Sophie Monet's Dangerous Tools
If you thought jewelry-making was a delicate craft—well, read on.
Sophie Monet Okulick’s elegant wood-and-rock designs might be polished, but the process of making them is as dangerous and messy as it is intense. “I cut myself all the time—my hands are so messed up,” she L.A.-based phenom explains. “But I just really like to work with my hands. Getting that end result is really satisfying and makes me feel so good.” These are five of the awesome-scary tools she uses along the way.
“That’s my dremel—it looks like fun, but it is a monster. I use that to carve out the settings in the rings and necklaces. I wear a mask because my face is so close to it, and it gets sawdust everywhere. It got stuck in my hair once—it was terrible. So now I have my rule: I always have to wear my hair up. I don’t know why that wasn’t the rule to begin with.”

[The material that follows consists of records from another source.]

DFT (PBEsol) run on strontium hafnium telluride (SrHfTe6), 2D sheet, in-plane εxx = εyy = +4% finished: average distance from each atom to its closest neighbor = 3.092 Å, height difference Δz between the highest and lowest atoms = 8.886 Å, minimum first-shell distance around Te = 2.893 Å
DFT (PBE) run on zinc germanide (Zn5Ge) [R32, #155], (0001) biaxial strain, ε∥ = +2.25%, ε⊥ = 0 finished: average distance from each atom to its closest neighbor = 2.675 Å, minimum first-shell distance around Ge = 2.721 Å, maximum distance from Ge to its first-shell neighbors = 2.721 Å
DFT (PBE) run on cobalt nickel silicide (CoNi3Si8) [Pm-3m, #221], shear strain of +4.5% between the [001] and [110] directions finished: average distance from each atom to its closest neighbor = 2.316 Å, minimum first-shell distance around Co = 2.299 Å, maximum distance from Co to its first-shell neighbors = 2.349 Å
DFT (PBEsol) run on indium gallium aluminum phosphide (InGa3Al2P6) [P-4m2, #115], (110) biaxial strain, ε∥ = -3%, ε⊥ = 0 finished: average distance from each atom to its closest neighbor = 2.331 Å, minimum first-shell distance around Al = 2.324 Å, maximum distance from Al to its first-shell neighbors = 2.324 Å
DFT (PBEsol) run on Cd-Nb compound Cd2Nb [Fddd, #70], cell parameters taken from Mg2Nb finished: average distance from each atom to its closest neighbor = 2.789 Å, average Cd-site bond length (13 nearest neighbors) = 3.201 Å
DFT (PBE) run on hafnium chromium nitride (HfCrN) [Cmmm, #65], shear strain of +2.25% between the [100] and [001] directions finished: average distance from each atom to its closest neighbor = 2.040 Å, minimum first-shell distance around Hf = 2.220 Å, maximum distance from Hf to its first-shell neighbors = 2.224 Å
DFT (PBE) run on gallium aluminum antimonide (Ga6AlSb7) [R3m, #160], +2.4% [0001] uniaxial strain, lateral dimensions fixed finished: average distance from each atom to its closest neighbor = 2.706 Å, minimum first-shell distance around Sb = 2.706 Å, maximum distance from Sb to its first-shell neighbors = 2.743 Å
DFT (PBEsol) run on Cs4 F1 P1 [Pmn2_1, #31], (001) biaxial strain, ε∥ = +4.5%, ε⊥ = 0 finished: average distance from each atom to its closest neighbor = 3.096 Å, minimum first-shell distance around P = 3.474 Å, maximum distance from P to its first-shell neighbors = 3.783 Å
DFT (PBEsol) run on Pt3TeO6 [R3], on the lattice of Ni3TeO6 finished: average distance from each atom to its closest neighbor = 2.001 Å, average Pt-site bond length (6 nearest neighbors) = 2.109 Å
DFT (PBEsol) run on ordered Hg0.5Cd0.5Se0.5Te0.5 [P3m1, #156], cell parameters taken from HgZnSeTe finished: average distance from each atom to its closest neighbor = 2.607 Å, average Cd-site bond length (4 nearest neighbors) = 2.613 Å
DFT (PBEsol) run on copper cobalt manganese germanide (CuCo2MnGe2) [P-3m1, #164], shear strain of +2.25% between the [1-100] and [0001] directions finished: average distance from each atom to its closest neighbor = 2.404 Å, minimum first-shell distance around Co = 2.324 Å, maximum distance from Co to its first-shell neighbors = 2.692 Å
DFT (PBEsol) run on Cu3PS2Se2 [C2], +2.25% shear strain between [100] and [010] finished: average distance from each atom to its closest neighbor = 2.205 Å, minimum first-shell distance around Se = 2.274 Å, maximum distance from Se to its first-shell neighbors = 2.423 Å
DFT (r2SCAN) run on strontium indium tantalum oxide (Sr2InTaO6) [P4/mmm, #123], cell parameters taken from Sr2InVO6 finished: average distance from each atom to its closest neighbor = 2.108 Å, average Ta-site bond length (6 nearest neighbors) = 1.969 Å
DFT (PBEsol) run on Co1 P1 S4, 2D sheet finished: average distance from each atom to its closest neighbor = 2.094 Å, height difference Δz between the highest and lowest atoms = 3.260 Å, cell parameter a = 6.876 Å, lattice constant b = 10.72 Å, average Co-site bond length (6 nearest neighbors) = 2.264 Å
DFT (PBEsol) run on Mn-Co-Pt compound MnCoPt6 [P4/mmm, #123], shear strain of +4.5% between the [001] and [100] directions finished: average distance from each atom to its closest neighbor = 2.658 Å, minimum first-shell distance around Pt = 2.651 Å, maximum distance from Pt to its first-shell neighbors = 2.810 Å
DFT (r2SCAN) run on YSc4N5 [Immm], +1.5% shear strain between [100] and [010] finished: average distance from each atom to its closest neighbor = 2.256 Å, minimum first-shell distance around N = 2.237 Å, maximum distance from N to its first-shell neighbors = 2.374 Å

“I cut all my forms on the band saw. The blades break a lot—so that’s a challenge—and you have to careful you don’t get your fingers too close to it.”
“The belt sander gets me the fine detail and the softness that I want the finished product to have. I experiment with it most often because you can change things the fastest. You can stand over a belt sander for an hour, making something smaller and smaller and smaller. When my friends come over and want to make something, I hand them a random scrap piece and let them go to work.”
“I use an epoxy to attach the rocks. It’s messy because if you use too much, it’s difficult to clean up the edges. I try to wear gloves, but I a lot of times I have to use lacquer thinner to get it off my hands.”
“The drill press is what I use when I make my rings, to make the hole for your finger. I pull it down and drill a clean circle into the wood. You really have to have a tight grip on everything.”